Tobiko, named for the flying fish roe popularly used in sushi, develops SQLMesh, an open source data transformation platform. With SQLMesh, data scientists and analysts can build “correct and efficient data pipelines,” promises the firm.
Development environments can take too long to spin up and are costly, says Tobiko, and when things go wrong, it’s “painful” to undo changes. Also, there is a lack of visibility into data pipeline performance, and managing large datasets have their own complexities.
Fundamentally, says Tobiko, DBT projects “don’t scale up”. DBT (data build tool) automatically generates documentation around descriptions, models dependencies, model SQL, sources, and tests. DBT creates lineage graphs of the data pipeline, and aims to provide transparency and visibility into what the data is describing, how it was produced, as well as how it maps to business logic, but some tools are better than others.
Tobiko claims it can save customers time and money in the whole process by only having to build tables once, reducing warehouse costs, and helping to get more work done.
Formed around 18 months ago, with the founders having helped lead the development of data performance metrics at the likes of Apple, Netflix, Airbnb, and Google, Tobiko competes against more established data transformation companies like DBT Labs.
On this week’s IT Press Tour across Silicon Valley, Mao told press and analysts: “With Snowflake [the cloud data platform], if you use it inefficiently, it can cost you a lot of money. With our SQLMesh, you only have to produce tables once, while other technologies make you do them time and again.
“A single change in a query can affect billions of rows of data, and companies spend millions every year on unnecessary rebuilds of the warehouse when only a small precise change is needed.”
SQLMesh can be used for free, but the firm has just launched SQLMesh Enterprise, a paid-for product which is a full observability platform. It not only tells users something went wrong with their data, but it also tells users why.
Mao says: “We are talking to Snowflake, for instance, about the value of our technology, but the software is not currently integrated into their ecosystem. But it can save users thousands of dollars off their Snowflake bill.”

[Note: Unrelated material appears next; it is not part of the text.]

0.7429], ["O", 0.7861, 0.1743, 0.761], ["O", 0.618, 0.17, 0.7187], ["O", 0.2977, 0.6001, 0.8675], ["Be", 0.0317, 0.8754, 0.6826], ["O", 0.0656, 0.2869, 0.8788], ["Si", 0.9336, 0.5343, 0.8393], ["O", 0.5552, 0.4808, 0.6705], ["Be", 0.3814, 0.4744, 0.9455], ["O", 0.1533, 0.2995, 0.6673], ["O", 0.9682, 0.6462, 0.7531], ["O", 0.3859, 0.0104, 0.859], ["Be", 0.0728, 0.603, 0.9378], ["O", 0.7181, 0.9235, 0.6738], ["Be", 0.6132, 0.8066, 0.9293], ["Si", 0.4038, 0.6549, 0.6879], ["O", 0.4856, 0.0306, 0.6684], ["O", 0.4236, 0.6833, 0.7655], ["Si", 0.8077, 0.7066, 0.7006], ["Be", 0.3383, 0.6649, 0.9307], ["Be", 0.4544, 0.3632, 0.9026], ["O", 0.2606, 0.7879, 0.7587], ["O", 0.2673, 0.6385, 0.6687], ["Be", 0.5554, 0.3308, 0.7469], ["O", 0.3705, 0.5161, 0.7051], ["Be", 0.1876, 0.2375, 0.7532], ["Be", 0.5806, 0.3742, 0.9419], ["O", 0.9253, 0.8796, 0.7721], ["O", 0.0191, 0.1696, 0.762], ["Be", 0.8383, 0.3336, 0.9481], ["Be", 0.8943, 0.1173, 0.7389], ["Be", 0.8012, 0.063, 0.6912], ["O", 0.8741, 0.384, 0.719], ["Si", 0.3454, 0.1432, 0.7893], ["Si", 0.847, 0.0528, 0.9466], ["O", 0.2518, 0.3151, 0.9607], ["O", 0.9553, 0.1491, 0.7058], ["Be", 0.5121, 0.7653, 0.7965], ["Be", 0.0165, 0.7222, 0.8861], ["Be", 0.4748, 0.0754, 0.7383], ["Be", 0.0891, 0.4827, 0.8031], ["O", 0.4743, 0.8097, 0.921], ["O", 0.9741, 0.0415, 0.9618], ["Be", 0.6868, 0.2131, 0.9033], ["Be", 0.349, 0.5829, 0.8351], ["O", 0.4113, 0.942, 0.963], ["Be", 0.8267, 0.8951, 0.7981], ["Be", 0.8579, 0.3585, 0.6834], ["Si", 0.4652, 0.9511, 0.9284], ["Be", 0.6691, 0.9999, 0.7575], ["O", 0.2001, 0.1158, 0.7742], ["O", 0.0342, 0.5818, 0.8115], ["O", 0.3423, 0.161, 0.6698], ["O", 0.6821, 0.3284, 0.6711], ["O", 0.4231, 0.259, 0.9316], ["Be", 0.1211, 0.5798, 0.6839], ["Be", 0.905, 0.2084, 0.8924], ["Be", 0.0342, 0.039, 0.7789], ["O", 0.1853, 0.8812, 0.6698], ["Be", 0.4219, 0.9843, 0.827], ["O", 0.0096, 0.3256, 0.8152], ["Be", 0.8437, 0.5118, 0.7342], ["O", 0.7889, 0.1862, 0.6727], ["Si", 0.7176, 0.2354, 0.8447], ["O", 0.6536, 0.7049, 0.9182], ["O", 0.9817, 0.4716, 0.9595], ["Be", 0.6085, 0.9791, 0.809], ["O", 0.7699, 0.5469, 0.7079], ["O", 0.4488, 0.8673, 0.81], ["O", 0.1303, 0.5164, 0.7631], ["O", 0.9596, 0.6004, 0.914], ["O", 0.623, 0.2298, 0.8738], ["O", 0.135, 0.6415, 0.7134], ["O", 0.2515, 0.5334, 0.8079], ["O", 0.844, 0.3151, 0.9118], ["O", 0.3328, 0.9967, 0.8002], ["Be", 0.6336, 0.168, 0.6825], ["Be", 0.3272, 0.4875, 0.8798], ["Be", 0.2829, 0.9006, 0.8803], ["O", 0.4074, 0.2642, 0.8744], ["O", 0.8321, 0.2018, 0.8595], ["O", 0.5352, 0.4963, 0.9605], ["O", 0.8352, 0.8317, 0.8298], ["Si", 0.2594, 0.1905, 0.941], ["O", 0.9613, 0.8214, 0.7158], ["Be", 0.2503, 0.9258, 0.9471], ["O", 0.7829, 0.3921, 0.8314], ["O", 0.3872, 0.4566, 0.8496], ["Be", 0.8044, 0.7042, 0.8475], ["O", 0.7388, 0.9843, 0.7278], ["O", 0.3758, 0.4545, 0.9098], ["Be", 0.9265, 0.4638, 0.8979], ["O", 0.1193, 0.7785, 0.9571], ["O", 0.9985, 0.8314, 0.9075], ["Be", 0.9959, 0.3205, 0.8508], ["O", 0.4964, 0.3496, 0.7164], ["O", 0.2428, 0.062, 0.9629], ["O", 0.048, 0.023,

He added: “Your developers can do things quicker and be more productive. They don’t have to go and get a coffee every time they change something in the data, they just run things with us and carry on with what they’re doing, they don’t have to wait around.
“This is all down to our SQL expertise, including our own SQLGlot framework that supports SQLMesh.” SQLGlot has been made open source too. It is a SQL parser, transpiler, and translator that currently supports 24 different SQL dialects.
Tobiko’s advantage is its fundamental semantic understanding of SQL, meaning it only executes necessary downstream changes instead of completely rebuilding the warehouse. It also holds state, allowing for first-class incremental refreshes, because it knows where users left off, and powers virtual data environments. The system understands and remembers every version of every model, avoiding duplicative computation.
Automated data movement provider Fivetran is a fan and user of Tobiko technology, with founder George Fraser being part of the latest funding round.
Mao says Tobiko will remain focused on data transformation. “We are a dev tool, we are not a data warehouse, we do metadata and support the tooling to move the data between any platform, whether it be Snowflake, Databricks or anywhere else, without being locked in.”
On the potential of being acquired by a larger data management player, Mao said: “At the moment we’re having fun, I’m doing software with my friends. We’ll see where we are in the future.”